_Work order_
For this exercise, return exactly the lines of the material below that begin at the one with "atom 0.818 % | - |" and stop after the one with "9.194 angstrom | - |".

· · · ·

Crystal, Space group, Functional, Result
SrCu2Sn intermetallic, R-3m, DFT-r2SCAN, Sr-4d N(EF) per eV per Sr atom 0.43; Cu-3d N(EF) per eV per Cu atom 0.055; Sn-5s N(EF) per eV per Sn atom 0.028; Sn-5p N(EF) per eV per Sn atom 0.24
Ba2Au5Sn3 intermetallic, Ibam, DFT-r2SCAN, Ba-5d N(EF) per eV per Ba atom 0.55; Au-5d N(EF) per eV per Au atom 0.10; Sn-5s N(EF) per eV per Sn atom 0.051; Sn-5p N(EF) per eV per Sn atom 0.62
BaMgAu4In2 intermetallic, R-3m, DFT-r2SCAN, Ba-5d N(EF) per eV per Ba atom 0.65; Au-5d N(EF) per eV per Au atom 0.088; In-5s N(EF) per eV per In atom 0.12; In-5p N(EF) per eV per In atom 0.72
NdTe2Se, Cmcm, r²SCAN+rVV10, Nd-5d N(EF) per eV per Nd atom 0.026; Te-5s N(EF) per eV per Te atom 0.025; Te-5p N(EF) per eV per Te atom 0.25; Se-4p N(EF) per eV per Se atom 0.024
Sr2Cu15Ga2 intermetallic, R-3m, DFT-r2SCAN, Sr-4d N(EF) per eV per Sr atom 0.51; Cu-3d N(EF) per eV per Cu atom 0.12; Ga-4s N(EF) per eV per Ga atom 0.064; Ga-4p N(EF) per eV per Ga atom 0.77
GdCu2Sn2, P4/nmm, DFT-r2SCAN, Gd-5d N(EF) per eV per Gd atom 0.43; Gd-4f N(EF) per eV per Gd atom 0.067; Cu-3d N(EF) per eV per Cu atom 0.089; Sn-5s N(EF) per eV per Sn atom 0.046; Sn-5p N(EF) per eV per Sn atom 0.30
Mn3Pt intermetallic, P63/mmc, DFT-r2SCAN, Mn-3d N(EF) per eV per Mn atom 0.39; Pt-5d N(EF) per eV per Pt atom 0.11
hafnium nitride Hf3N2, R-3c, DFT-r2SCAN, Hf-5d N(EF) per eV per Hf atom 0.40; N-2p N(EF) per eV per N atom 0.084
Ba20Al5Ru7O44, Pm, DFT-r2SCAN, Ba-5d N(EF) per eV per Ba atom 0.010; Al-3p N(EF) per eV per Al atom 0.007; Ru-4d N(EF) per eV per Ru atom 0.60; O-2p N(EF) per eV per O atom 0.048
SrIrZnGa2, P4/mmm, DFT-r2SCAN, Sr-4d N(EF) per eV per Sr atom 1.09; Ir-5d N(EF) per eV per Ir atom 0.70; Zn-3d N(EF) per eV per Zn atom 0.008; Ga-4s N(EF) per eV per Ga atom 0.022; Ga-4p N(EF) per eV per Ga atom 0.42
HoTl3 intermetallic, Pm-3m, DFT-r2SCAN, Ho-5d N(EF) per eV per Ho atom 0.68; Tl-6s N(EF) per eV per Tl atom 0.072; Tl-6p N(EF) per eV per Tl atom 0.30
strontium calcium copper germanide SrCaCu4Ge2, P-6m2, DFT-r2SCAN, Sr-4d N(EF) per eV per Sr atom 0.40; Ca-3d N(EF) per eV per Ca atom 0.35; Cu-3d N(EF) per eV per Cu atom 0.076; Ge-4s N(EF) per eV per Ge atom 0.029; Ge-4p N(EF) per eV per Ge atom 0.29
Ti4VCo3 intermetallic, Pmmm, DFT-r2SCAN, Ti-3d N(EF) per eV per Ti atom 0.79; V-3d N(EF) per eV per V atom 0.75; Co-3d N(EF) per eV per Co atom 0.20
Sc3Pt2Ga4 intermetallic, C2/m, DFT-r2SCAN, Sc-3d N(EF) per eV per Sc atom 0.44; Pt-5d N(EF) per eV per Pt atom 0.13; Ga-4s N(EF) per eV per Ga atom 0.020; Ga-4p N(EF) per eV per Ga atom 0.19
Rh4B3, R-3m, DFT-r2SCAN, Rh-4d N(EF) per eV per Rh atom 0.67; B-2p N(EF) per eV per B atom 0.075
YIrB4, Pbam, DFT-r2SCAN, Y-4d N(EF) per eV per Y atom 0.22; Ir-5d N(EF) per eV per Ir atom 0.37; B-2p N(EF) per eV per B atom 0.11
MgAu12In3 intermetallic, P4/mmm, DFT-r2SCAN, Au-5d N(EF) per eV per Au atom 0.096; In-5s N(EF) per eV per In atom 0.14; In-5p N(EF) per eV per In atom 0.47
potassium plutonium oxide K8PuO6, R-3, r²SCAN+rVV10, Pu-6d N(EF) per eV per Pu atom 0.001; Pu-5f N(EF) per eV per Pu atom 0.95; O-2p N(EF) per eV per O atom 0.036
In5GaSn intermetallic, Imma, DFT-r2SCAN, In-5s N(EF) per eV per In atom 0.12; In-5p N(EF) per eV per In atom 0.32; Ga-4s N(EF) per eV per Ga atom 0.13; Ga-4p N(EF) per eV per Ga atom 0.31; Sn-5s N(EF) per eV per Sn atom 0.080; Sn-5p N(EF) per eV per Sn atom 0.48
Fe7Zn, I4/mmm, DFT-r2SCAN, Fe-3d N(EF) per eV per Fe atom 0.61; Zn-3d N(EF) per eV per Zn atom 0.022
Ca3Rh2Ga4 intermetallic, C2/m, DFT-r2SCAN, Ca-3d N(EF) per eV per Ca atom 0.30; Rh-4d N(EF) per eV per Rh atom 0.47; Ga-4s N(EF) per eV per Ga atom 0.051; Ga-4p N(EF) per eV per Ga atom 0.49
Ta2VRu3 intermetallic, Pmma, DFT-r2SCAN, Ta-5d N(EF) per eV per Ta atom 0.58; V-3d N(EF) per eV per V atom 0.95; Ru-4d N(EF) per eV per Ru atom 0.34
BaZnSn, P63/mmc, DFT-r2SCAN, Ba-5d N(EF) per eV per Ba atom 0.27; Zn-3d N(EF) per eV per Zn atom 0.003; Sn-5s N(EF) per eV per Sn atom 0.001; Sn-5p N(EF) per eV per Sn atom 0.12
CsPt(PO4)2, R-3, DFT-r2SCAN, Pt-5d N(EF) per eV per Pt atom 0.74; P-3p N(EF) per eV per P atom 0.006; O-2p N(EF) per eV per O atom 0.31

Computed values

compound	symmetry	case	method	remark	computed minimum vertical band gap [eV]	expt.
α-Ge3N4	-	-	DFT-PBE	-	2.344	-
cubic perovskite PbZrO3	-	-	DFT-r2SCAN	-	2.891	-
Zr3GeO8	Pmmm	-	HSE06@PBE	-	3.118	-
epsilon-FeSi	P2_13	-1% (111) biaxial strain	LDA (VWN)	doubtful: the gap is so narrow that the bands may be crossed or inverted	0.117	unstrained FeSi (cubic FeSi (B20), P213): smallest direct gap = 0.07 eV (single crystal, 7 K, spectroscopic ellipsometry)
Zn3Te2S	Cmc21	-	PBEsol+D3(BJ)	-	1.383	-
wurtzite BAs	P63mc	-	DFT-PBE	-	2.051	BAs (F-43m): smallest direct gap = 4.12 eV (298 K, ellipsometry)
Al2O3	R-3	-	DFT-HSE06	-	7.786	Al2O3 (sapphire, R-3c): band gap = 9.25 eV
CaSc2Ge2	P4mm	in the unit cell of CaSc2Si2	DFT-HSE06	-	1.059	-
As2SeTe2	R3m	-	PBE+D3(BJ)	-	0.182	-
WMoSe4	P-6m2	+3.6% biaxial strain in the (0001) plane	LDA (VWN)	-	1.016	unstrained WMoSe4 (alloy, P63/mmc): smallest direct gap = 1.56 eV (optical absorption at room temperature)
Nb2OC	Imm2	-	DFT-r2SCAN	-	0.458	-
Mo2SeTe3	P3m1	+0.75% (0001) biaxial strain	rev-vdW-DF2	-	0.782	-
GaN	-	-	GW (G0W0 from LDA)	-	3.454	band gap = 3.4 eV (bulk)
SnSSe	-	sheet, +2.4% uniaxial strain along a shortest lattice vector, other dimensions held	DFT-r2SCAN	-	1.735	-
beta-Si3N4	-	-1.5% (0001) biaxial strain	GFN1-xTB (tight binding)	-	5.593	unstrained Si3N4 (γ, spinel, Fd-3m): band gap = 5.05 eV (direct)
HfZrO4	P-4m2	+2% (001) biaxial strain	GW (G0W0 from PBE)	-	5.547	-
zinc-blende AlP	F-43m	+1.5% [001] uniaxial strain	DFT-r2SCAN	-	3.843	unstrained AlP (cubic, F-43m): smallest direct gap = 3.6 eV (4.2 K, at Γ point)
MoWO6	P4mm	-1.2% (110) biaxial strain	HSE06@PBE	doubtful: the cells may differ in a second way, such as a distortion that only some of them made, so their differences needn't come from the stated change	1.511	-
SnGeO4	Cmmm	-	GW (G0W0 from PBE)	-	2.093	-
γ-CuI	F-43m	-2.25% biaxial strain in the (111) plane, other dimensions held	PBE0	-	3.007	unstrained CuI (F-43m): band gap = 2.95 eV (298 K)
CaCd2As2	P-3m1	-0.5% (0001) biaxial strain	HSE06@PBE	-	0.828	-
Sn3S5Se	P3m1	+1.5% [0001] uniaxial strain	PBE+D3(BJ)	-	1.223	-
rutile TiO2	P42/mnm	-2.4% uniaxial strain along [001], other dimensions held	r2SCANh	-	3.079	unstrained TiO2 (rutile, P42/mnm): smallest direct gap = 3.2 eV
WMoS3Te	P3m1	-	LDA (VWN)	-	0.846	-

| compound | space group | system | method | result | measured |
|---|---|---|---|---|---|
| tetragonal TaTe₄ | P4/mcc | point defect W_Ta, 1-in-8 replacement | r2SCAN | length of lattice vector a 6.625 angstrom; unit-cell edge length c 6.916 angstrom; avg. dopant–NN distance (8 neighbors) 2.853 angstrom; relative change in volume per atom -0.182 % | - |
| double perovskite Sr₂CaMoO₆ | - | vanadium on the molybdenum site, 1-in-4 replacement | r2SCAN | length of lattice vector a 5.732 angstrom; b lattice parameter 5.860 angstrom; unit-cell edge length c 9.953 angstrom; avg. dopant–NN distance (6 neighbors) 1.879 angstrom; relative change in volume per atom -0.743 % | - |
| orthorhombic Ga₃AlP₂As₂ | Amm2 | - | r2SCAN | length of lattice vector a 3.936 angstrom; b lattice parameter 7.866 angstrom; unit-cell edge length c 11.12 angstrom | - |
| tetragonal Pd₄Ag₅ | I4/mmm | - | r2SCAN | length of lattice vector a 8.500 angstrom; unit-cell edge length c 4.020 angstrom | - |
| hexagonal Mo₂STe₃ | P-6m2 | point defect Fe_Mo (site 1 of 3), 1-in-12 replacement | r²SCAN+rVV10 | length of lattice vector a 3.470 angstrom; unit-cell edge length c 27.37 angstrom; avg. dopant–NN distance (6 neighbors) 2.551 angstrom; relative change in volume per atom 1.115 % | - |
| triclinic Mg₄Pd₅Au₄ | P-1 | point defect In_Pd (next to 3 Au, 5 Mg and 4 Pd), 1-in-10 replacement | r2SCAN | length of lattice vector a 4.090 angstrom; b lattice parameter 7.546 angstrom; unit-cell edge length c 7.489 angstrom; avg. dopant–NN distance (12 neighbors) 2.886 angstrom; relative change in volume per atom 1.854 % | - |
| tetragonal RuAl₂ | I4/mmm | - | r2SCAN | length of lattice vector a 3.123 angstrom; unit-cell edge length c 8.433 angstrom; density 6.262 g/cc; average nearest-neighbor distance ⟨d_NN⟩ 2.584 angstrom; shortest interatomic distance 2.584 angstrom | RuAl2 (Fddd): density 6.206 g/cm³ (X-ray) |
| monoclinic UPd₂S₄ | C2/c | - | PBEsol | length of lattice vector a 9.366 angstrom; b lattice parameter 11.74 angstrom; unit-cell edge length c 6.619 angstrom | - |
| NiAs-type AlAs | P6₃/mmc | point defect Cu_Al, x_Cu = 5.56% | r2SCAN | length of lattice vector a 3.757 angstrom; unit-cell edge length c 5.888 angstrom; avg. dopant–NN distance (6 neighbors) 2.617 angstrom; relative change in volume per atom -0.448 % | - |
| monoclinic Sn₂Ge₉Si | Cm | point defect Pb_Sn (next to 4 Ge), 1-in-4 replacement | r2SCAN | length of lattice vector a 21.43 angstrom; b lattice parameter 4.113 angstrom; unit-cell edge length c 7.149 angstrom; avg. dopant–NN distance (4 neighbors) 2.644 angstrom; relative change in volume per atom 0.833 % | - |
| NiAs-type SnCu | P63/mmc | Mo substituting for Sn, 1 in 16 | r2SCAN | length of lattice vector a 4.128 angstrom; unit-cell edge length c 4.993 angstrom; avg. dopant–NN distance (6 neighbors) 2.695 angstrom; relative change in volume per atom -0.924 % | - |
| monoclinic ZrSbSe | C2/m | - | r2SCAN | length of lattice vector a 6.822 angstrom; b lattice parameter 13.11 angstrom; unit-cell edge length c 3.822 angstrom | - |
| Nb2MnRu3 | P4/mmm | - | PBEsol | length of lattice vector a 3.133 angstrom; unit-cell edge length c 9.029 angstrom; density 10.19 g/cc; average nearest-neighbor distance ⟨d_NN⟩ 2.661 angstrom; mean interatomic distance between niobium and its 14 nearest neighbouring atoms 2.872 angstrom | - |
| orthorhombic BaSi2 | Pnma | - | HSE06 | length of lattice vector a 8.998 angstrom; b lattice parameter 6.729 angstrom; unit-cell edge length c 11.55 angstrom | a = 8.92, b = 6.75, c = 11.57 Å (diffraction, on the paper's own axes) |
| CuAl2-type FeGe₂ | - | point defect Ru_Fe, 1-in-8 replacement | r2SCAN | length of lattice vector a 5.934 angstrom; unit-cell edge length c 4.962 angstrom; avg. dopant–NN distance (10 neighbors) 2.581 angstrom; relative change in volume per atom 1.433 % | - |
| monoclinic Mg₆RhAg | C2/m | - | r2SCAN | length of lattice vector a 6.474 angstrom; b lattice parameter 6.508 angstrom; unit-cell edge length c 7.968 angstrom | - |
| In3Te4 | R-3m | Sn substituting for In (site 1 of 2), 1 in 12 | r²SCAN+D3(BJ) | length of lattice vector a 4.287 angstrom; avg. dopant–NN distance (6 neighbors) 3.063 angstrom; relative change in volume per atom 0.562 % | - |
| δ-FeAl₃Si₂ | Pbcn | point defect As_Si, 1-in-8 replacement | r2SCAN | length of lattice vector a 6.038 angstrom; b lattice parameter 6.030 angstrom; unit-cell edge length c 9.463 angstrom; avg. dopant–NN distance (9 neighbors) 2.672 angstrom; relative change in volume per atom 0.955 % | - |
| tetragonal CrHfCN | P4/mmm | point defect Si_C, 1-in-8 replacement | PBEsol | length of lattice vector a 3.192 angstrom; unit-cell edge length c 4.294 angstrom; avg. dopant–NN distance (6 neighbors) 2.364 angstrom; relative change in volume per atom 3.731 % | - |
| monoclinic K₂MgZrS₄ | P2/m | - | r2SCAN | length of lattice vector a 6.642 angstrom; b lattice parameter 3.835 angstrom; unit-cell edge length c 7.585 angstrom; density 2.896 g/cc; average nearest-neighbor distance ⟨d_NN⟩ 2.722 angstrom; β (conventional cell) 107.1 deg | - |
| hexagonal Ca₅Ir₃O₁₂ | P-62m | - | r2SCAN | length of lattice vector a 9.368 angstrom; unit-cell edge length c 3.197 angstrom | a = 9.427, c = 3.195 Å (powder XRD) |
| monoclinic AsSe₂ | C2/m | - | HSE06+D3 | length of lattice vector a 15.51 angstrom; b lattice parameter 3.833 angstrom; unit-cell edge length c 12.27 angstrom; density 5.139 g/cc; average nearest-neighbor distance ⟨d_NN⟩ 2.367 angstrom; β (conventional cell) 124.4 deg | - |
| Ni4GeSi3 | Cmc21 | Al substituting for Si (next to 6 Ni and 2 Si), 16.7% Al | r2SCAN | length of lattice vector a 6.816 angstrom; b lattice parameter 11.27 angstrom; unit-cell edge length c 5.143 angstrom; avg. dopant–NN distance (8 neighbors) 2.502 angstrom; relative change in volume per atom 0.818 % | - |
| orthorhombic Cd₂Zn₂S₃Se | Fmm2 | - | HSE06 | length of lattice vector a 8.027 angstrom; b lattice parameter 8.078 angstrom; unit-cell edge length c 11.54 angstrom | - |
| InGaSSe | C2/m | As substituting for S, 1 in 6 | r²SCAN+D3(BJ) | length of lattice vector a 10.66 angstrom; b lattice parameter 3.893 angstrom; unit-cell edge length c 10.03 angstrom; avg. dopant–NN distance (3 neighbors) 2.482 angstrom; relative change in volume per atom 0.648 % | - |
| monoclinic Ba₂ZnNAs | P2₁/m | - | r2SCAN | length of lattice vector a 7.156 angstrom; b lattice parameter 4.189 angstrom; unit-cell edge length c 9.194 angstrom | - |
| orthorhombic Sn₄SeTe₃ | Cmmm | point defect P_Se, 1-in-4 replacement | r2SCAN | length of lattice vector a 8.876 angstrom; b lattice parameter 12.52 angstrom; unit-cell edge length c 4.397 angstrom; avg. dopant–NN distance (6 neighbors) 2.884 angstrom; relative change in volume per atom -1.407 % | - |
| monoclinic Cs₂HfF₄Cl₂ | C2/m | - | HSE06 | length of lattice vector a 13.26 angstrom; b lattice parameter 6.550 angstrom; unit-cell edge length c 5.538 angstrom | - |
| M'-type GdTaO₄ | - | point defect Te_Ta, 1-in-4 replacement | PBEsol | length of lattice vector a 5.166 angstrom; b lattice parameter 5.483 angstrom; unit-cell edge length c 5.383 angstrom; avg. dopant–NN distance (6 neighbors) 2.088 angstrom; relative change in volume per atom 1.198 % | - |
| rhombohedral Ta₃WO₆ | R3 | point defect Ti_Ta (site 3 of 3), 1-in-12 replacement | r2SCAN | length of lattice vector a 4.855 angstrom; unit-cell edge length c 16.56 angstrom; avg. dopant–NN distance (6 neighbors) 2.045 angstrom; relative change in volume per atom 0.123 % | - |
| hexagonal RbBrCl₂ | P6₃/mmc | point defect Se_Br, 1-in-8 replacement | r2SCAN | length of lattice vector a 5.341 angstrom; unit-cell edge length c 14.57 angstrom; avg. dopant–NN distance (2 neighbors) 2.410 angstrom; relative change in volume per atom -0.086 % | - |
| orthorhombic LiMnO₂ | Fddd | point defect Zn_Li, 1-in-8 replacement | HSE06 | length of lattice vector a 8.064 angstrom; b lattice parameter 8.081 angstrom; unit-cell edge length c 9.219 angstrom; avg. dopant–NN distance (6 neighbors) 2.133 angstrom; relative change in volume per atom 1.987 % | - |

· · · ·

_Output for this task_
| Ni4GeSi3 | Cmc21 | Al substituting for Si (next to 6 Ni and 2 Si), 16.7% Al | r2SCAN | length of lattice vector a 6.816 angstrom; b lattice parameter 11.27 angstrom; unit-cell edge length c 5.143 angstrom; avg. dopant–NN distance (8 neighbors) 2.502 angstrom; relative change in volume per atom 0.818 % | - |
| orthorhombic Cd₂Zn₂S₃Se | Fmm2 | - | HSE06 | length of lattice vector a 8.027 angstrom; b lattice parameter 8.078 angstrom; unit-cell edge length c 11.54 angstrom | - |
| InGaSSe | C2/m | As substituting for S, 1 in 6 | r²SCAN+D3(BJ) | length of lattice vector a 10.66 angstrom; b lattice parameter 3.893 angstrom; unit-cell edge length c 10.03 angstrom; avg. dopant–NN distance (3 neighbors) 2.482 angstrom; relative change in volume per atom 0.648 % | - |
| monoclinic Ba₂ZnNAs | P2₁/m | - | r2SCAN | length of lattice vector a 7.156 angstrom; b lattice parameter 4.189 angstrom; unit-cell edge length c 9.194 angstrom | - |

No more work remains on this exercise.